5. Select the Design
The decision between traditional and modern designs can be a tough one. Many brides get the best of both worlds by going for something traditional on their shaadi and something modern on their valima. Either way choose designs that are elegant and timeless. Contemporary designs can be beautiful, but its no good if ‘contemporary’ means fashionable only till next summer.

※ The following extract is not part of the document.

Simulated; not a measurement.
{"material": "amorphous La₈₁Al₁₉ oxide", "nominal_atomic_percent": {"Al": 7.6, "La": 32.4, "O": 60.0}, "how_its_cells_were_made": "The learned potential PET-MAD-S 1.6 cooled 6 melts of about 100 atoms (starting temperature 3700 to 4200 K) at 80 to 92 K/ps, with its pressure corrected to DFT's, to 45% of their starting temperature, and then to 300 K in a few ps. VASP, in r²SCAN+rVV10 without spin, then relaxed each glass's atoms and volume at 0 K. Springs kept the hot anions from pairing. So fast a quench leaves more disorder than a real glass has, and the composition may really crystallise or unmix.", "cell": "Number 3 of 6. One cell's values scatter about the glass's.", "atoms_in_the_cell": {"Al": 8, "La": 32, "O": 60}, "structure": {"method": "A learned potential's quench, last relaxed in r²SCAN+rVV10 by our DFT code.", "cubic_cell_side_angstrom": 11.734, "positions_angstrom": {"Al": [[7.84, 0.53, 11.63], [4.35, 10.65, 7.92], [10.33, 10.28, 3.82], [8.52, 2.92, 9.97], [0.53, 7.73, 2.9], [8.98, 6.02, 10.88], [8.05, 4.83, 2.01], [0.16, 2.14, 10.5]], "La": [[4.46, 1.03, 5.02], [11.23, 11.19, 0.78], [11.65, 4.86, 1.52], [8.65, 1.63, 2.74], [2.81, 3.88, 10.94], [3.09, 7.38, 8.85], [1.66, 10.6, 3.78], [1.21, 10.51, 8.45], [3.37, 7.56, 0.87], [0.27, 5.22, 8.31], [1.82, 2.22, 2.66], [8.29, 6.29, 7.99], [7.11, 6.88, 4.9], [4.52, 4.87, 3.1], [7.56, 10.42, 5.84], [5.99, 5.49, 10.56], [5.52, 2.36, 1.09], [3.91, 8.25, 5.05], [9.1, 8.06, 1.68], [5.91, 10.19, 2.6], [2.06, 2.25, 7.33], [6.45, 9.19, 10.7], [3.06, 11.21, 11.42], [11.69, 7.86, 10.68], [9.95, 4.74, 4.69], [9.72, 0.18, 8.83], [4.73, 4.63, 7.03], [7.6, 2.31, 6.27], [10.83, 8.38, 6.71], [11.16, 1.26, 5.47], [5.54, 1.43, 9.14], [1.55, 4.99, 4.95]], "O": [[8.29, 4.62, 9.88], [7.34, 2.21, 11.13], [1.83, 0.94, 4.82], [3.19, 0.28, 7.92], [4.78, 10.68, 9.64], [6.78, 0.67, 4.43], [5.74, 11.22, 7.05], [6.11, 8.92, 4.71], [10.2, 2.4, 10.03], [1.69, 11.63, 1.7], [0.83, 7.8, 8.17], [6.77, 0.34, 1.3], [7.79, 4.79, 6.1], [4.7, 7.44, 10.67], [7.71, 11.28, 10.22], [10.27, 9.29, 0.07], [10.26, 6.36, 0.35], [0.15, 3.44, 3.7], [4.57, 3.75, 9.34], [7.76, 5.62, 0.51], [4.34, 9.77, 0.89], [1.94, 9.33, 10.42], [1.05, 7.4, 1.26], [10.72, 9.86, 8.54], [4.93, 6.11, 5.19], [11.28, 9.22, 2.75], [1.77, 8.12, 4.08], [8.69, 9.74, 3.7], [6.76, 3.77, 2.6], [9.5, 3.84, 2.14], [7.83, 7.29, 10.22], [11.3, 10.29, 5.3], [3.27, 3.55, 5.18], [2.51, 5.52, 7.3], [3.45, 9.25, 7.35], [11.42, 6.31, 3.47], [10.24, 6.31, 9.48], [2.28, 4.66, 2.47], [4.58, 4.65, 0.6], [10.58, 6.06, 6.56], [4.13, 2.06, 2.87], [7.14, 8.97, 1.11], [0.24, 0.74, 7.59], [9.39, 0.74, 0.64], [1.18, 3.07, 9.35], [5.89, 6.24, 8.21], [4.47, 7.21, 2.77], [4.03, 1.62, 11.16], [0.45, 0.37, 10.46], [10.62, 0.19, 3.22], [0.75, 2.83, 0.32], [8.39, 6.14, 3.18], [8.41, 8.19, 6.53], [0.32, 3.55, 6.43], [9.09, 0.37, 6.62], [7.86, 2.11, 8.55], [3.91, 10.54, 4.14], [9.32, 2.53, 4.76], [5.3, 2.31, 6.89], [1.8, 5.99, 10.37]]}}, "density": {"method": "The volume that VASP's r²SCAN+rVV10 gave after the learned potential's quench.", "known_error": "It was 4% from the measured density (root mean square) in 45 oxide glasses and dense films.", "g_per_cm3": 5.78}, "thermal_conductivity": {"method": "Calculated by the harmonic theory of Allen and Feldman, in r²SCAN+rVV10 without spin, by our plane-wave PAW DFT code. That relaxed the cell's atoms again at its volume, to 0.003 eV/Å, and found its force constants by perturbation theory, at 500 eV and Γ. They were interpolated to 4×4×4 wavevectors, with the long-ranged forces of the Born charges. A mode's diffusivity sums its couplings to the others by the heat flux, and we gave that sum's delta function a Gaussian's standard deviation of 0.86 meV, which is four spacings of the lower half of the modes. The modes have Bose–Einstein statistics, and the structure is frozen at every temperature. Anharmonicity, the long free paths of sound waves, any electrons' heat and a film's interfaces are left out.", "known_error": "It usually reads low, and it failed its check on films. For about 55 bulk oxide glasses at room temperature, it gave a median 0.8 of the measured value, and 0.65 to 1.1 for eight in ten. About a quarter of those were measured as diffusivities, which we multiplied by our own heat capacities. For 19 oxide and nitride films the median was 0.8 too, but that range was 0.5 to 1.6, and it predicted the changes between one laboratory's films no better than assuming none. In–Zn and In–Ga–Zn oxides read 0.45 to 0.75, and no oxide of Hf or Zr could be checked. Other temperatures are nearly unchecked, and the cold values can be much lower still, as Si₃N₄'s was at 100 K.", "at_300_k_w_per_m_k": 0.729, "along_x_y_and_z_at_300_k_w_per_m_k": [0.792, 0.719, 0.676], "by_temperature_w_per_m_k": {"100 K": 0.423, "150 K": 0.554, "200 K": 0.639, "250 K": 0.693, "300 K": 0.729, "400 K": 0.771, "500 K": 0.793, "600 K": 0.806}}, "dielectric_response": {"method": "Perturbation theory in r²SCAN+rVV10 by our DFT code, on a shifted 2×2×2 mesh, with the ions' part from the harmonic modes at Γ. One soft mode can dominate that part in a cell.", "known_error": "These weren't themselves checked against measurements. In 356 oxide cells both constants were a median 2% above those of a method in VASP, whose static constant erred by about 25% against measured oxides. That one was 1.6 to 1.8 times too high for five of nine films with much La or Zr, and only 0.4 to 0.6 of the four highest measured constants, those of Nb₂O₅, SrTa₂O₆, LaLuO₃ and a bismuth borate.", "electronic_dielectric_constant": 4.02, "static_dielectric_constant": 23.5, "mean_born_charges_e": {"Al": 2.66, "La": 4.02, "O": -2.5}}, "run_times": ["r²SCAN+rVV10 relaxation, perturbation theory with a field and Allen–Feldman sums in our DFT code (100 atoms): 632 s on 16 vCPUs (AMD EPYC)."]}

All women want to wear unique jewelry, especially on their wedding day. Many jewelry stores guarantee the exclusivity of their designs, which is something you should be aware about before you make the purchase. There is no harm is asking women whose style you admire for their recommendations. Recent brides who have been through the process will be able to refer you to reliable jewelers and stylish designs.
6. Love Your Set
It may be tempting to go all out and buy the biggest, flashiest set because it’s your wedding jewelry after all. But lets be practical here, you don’t want to spend all that money and then have your jewelry sitting pretty in a locker because its way too huge and flamboyant to be appropriate for anything other than your own wedding. That’s not to say that you should only select subtle minute pieces, of course not. Just think of the jewelry beyond the context of just the wedding. You should love, love, LOVEE your wedding jewelry to the extent that you see yourself wearing it at other occasions for years to come; it is your wedding jewelry after all.
7. Mix and Match
South Asian brides get to wear multitude of different pieces of jewelry on their wedding; earrings, bangles, necklaces (yes multiple at times), a teeka, jhoomar, and even a nath. However, its important not to go over board piling on too many pieces all at once; you want to look glamorous, not tacky. And remember not everything you wear has to be matched to perfection. Choose pieces that look extraordinary together but can also be worn separately and look fabulous. It isn’t essential for everything to match, just for all elements should work in harmony with your outfit and complement it. If you can see yourself wearing your wedding jewelry separately and at several different types of occasions then you have done a great job.
8. Vintage vs. Vogue
There’s not much I can say about wearing vintage jewelry. If you’re lucky enough to have your mother or grandmother’s jewelry then what better time to wear it than on your own wedding day. The emotional connection and feeling that comes from wearing pieces that are linked to your history can’t really be put into words, so I’m not even going to try. What I can talk about is your options incase your inherited jewels don’t match up to your tastes. One option is to mix up new and old pieces, to give them a more up-to-date look. Or if you aren’t particularly attached you other option, is to sell the pieces (to a trusted jeweler) in exchange for something more to your liking, that you will love and wear often.
When it comes to buying jewelry for a wedding, the whole ordeal can often turn into a family affair with parents, siblings and extended family taking a keen interest in the selection and putting in their two cents. I’m sure they all have experience, taste and know what they’re talking about, so you should defiantly take their advice on the matter. But here is the bottom line: it’s your wedding, it will be your jewelry, and you’re the one that has to wear it. Whatever you do, don’t be afraid to ask questions. When you find something that instinctively ‘feels right’, go for it!
Hope I haven’t missed out anything…What are some of your all-time recommendations for jewelry shopping?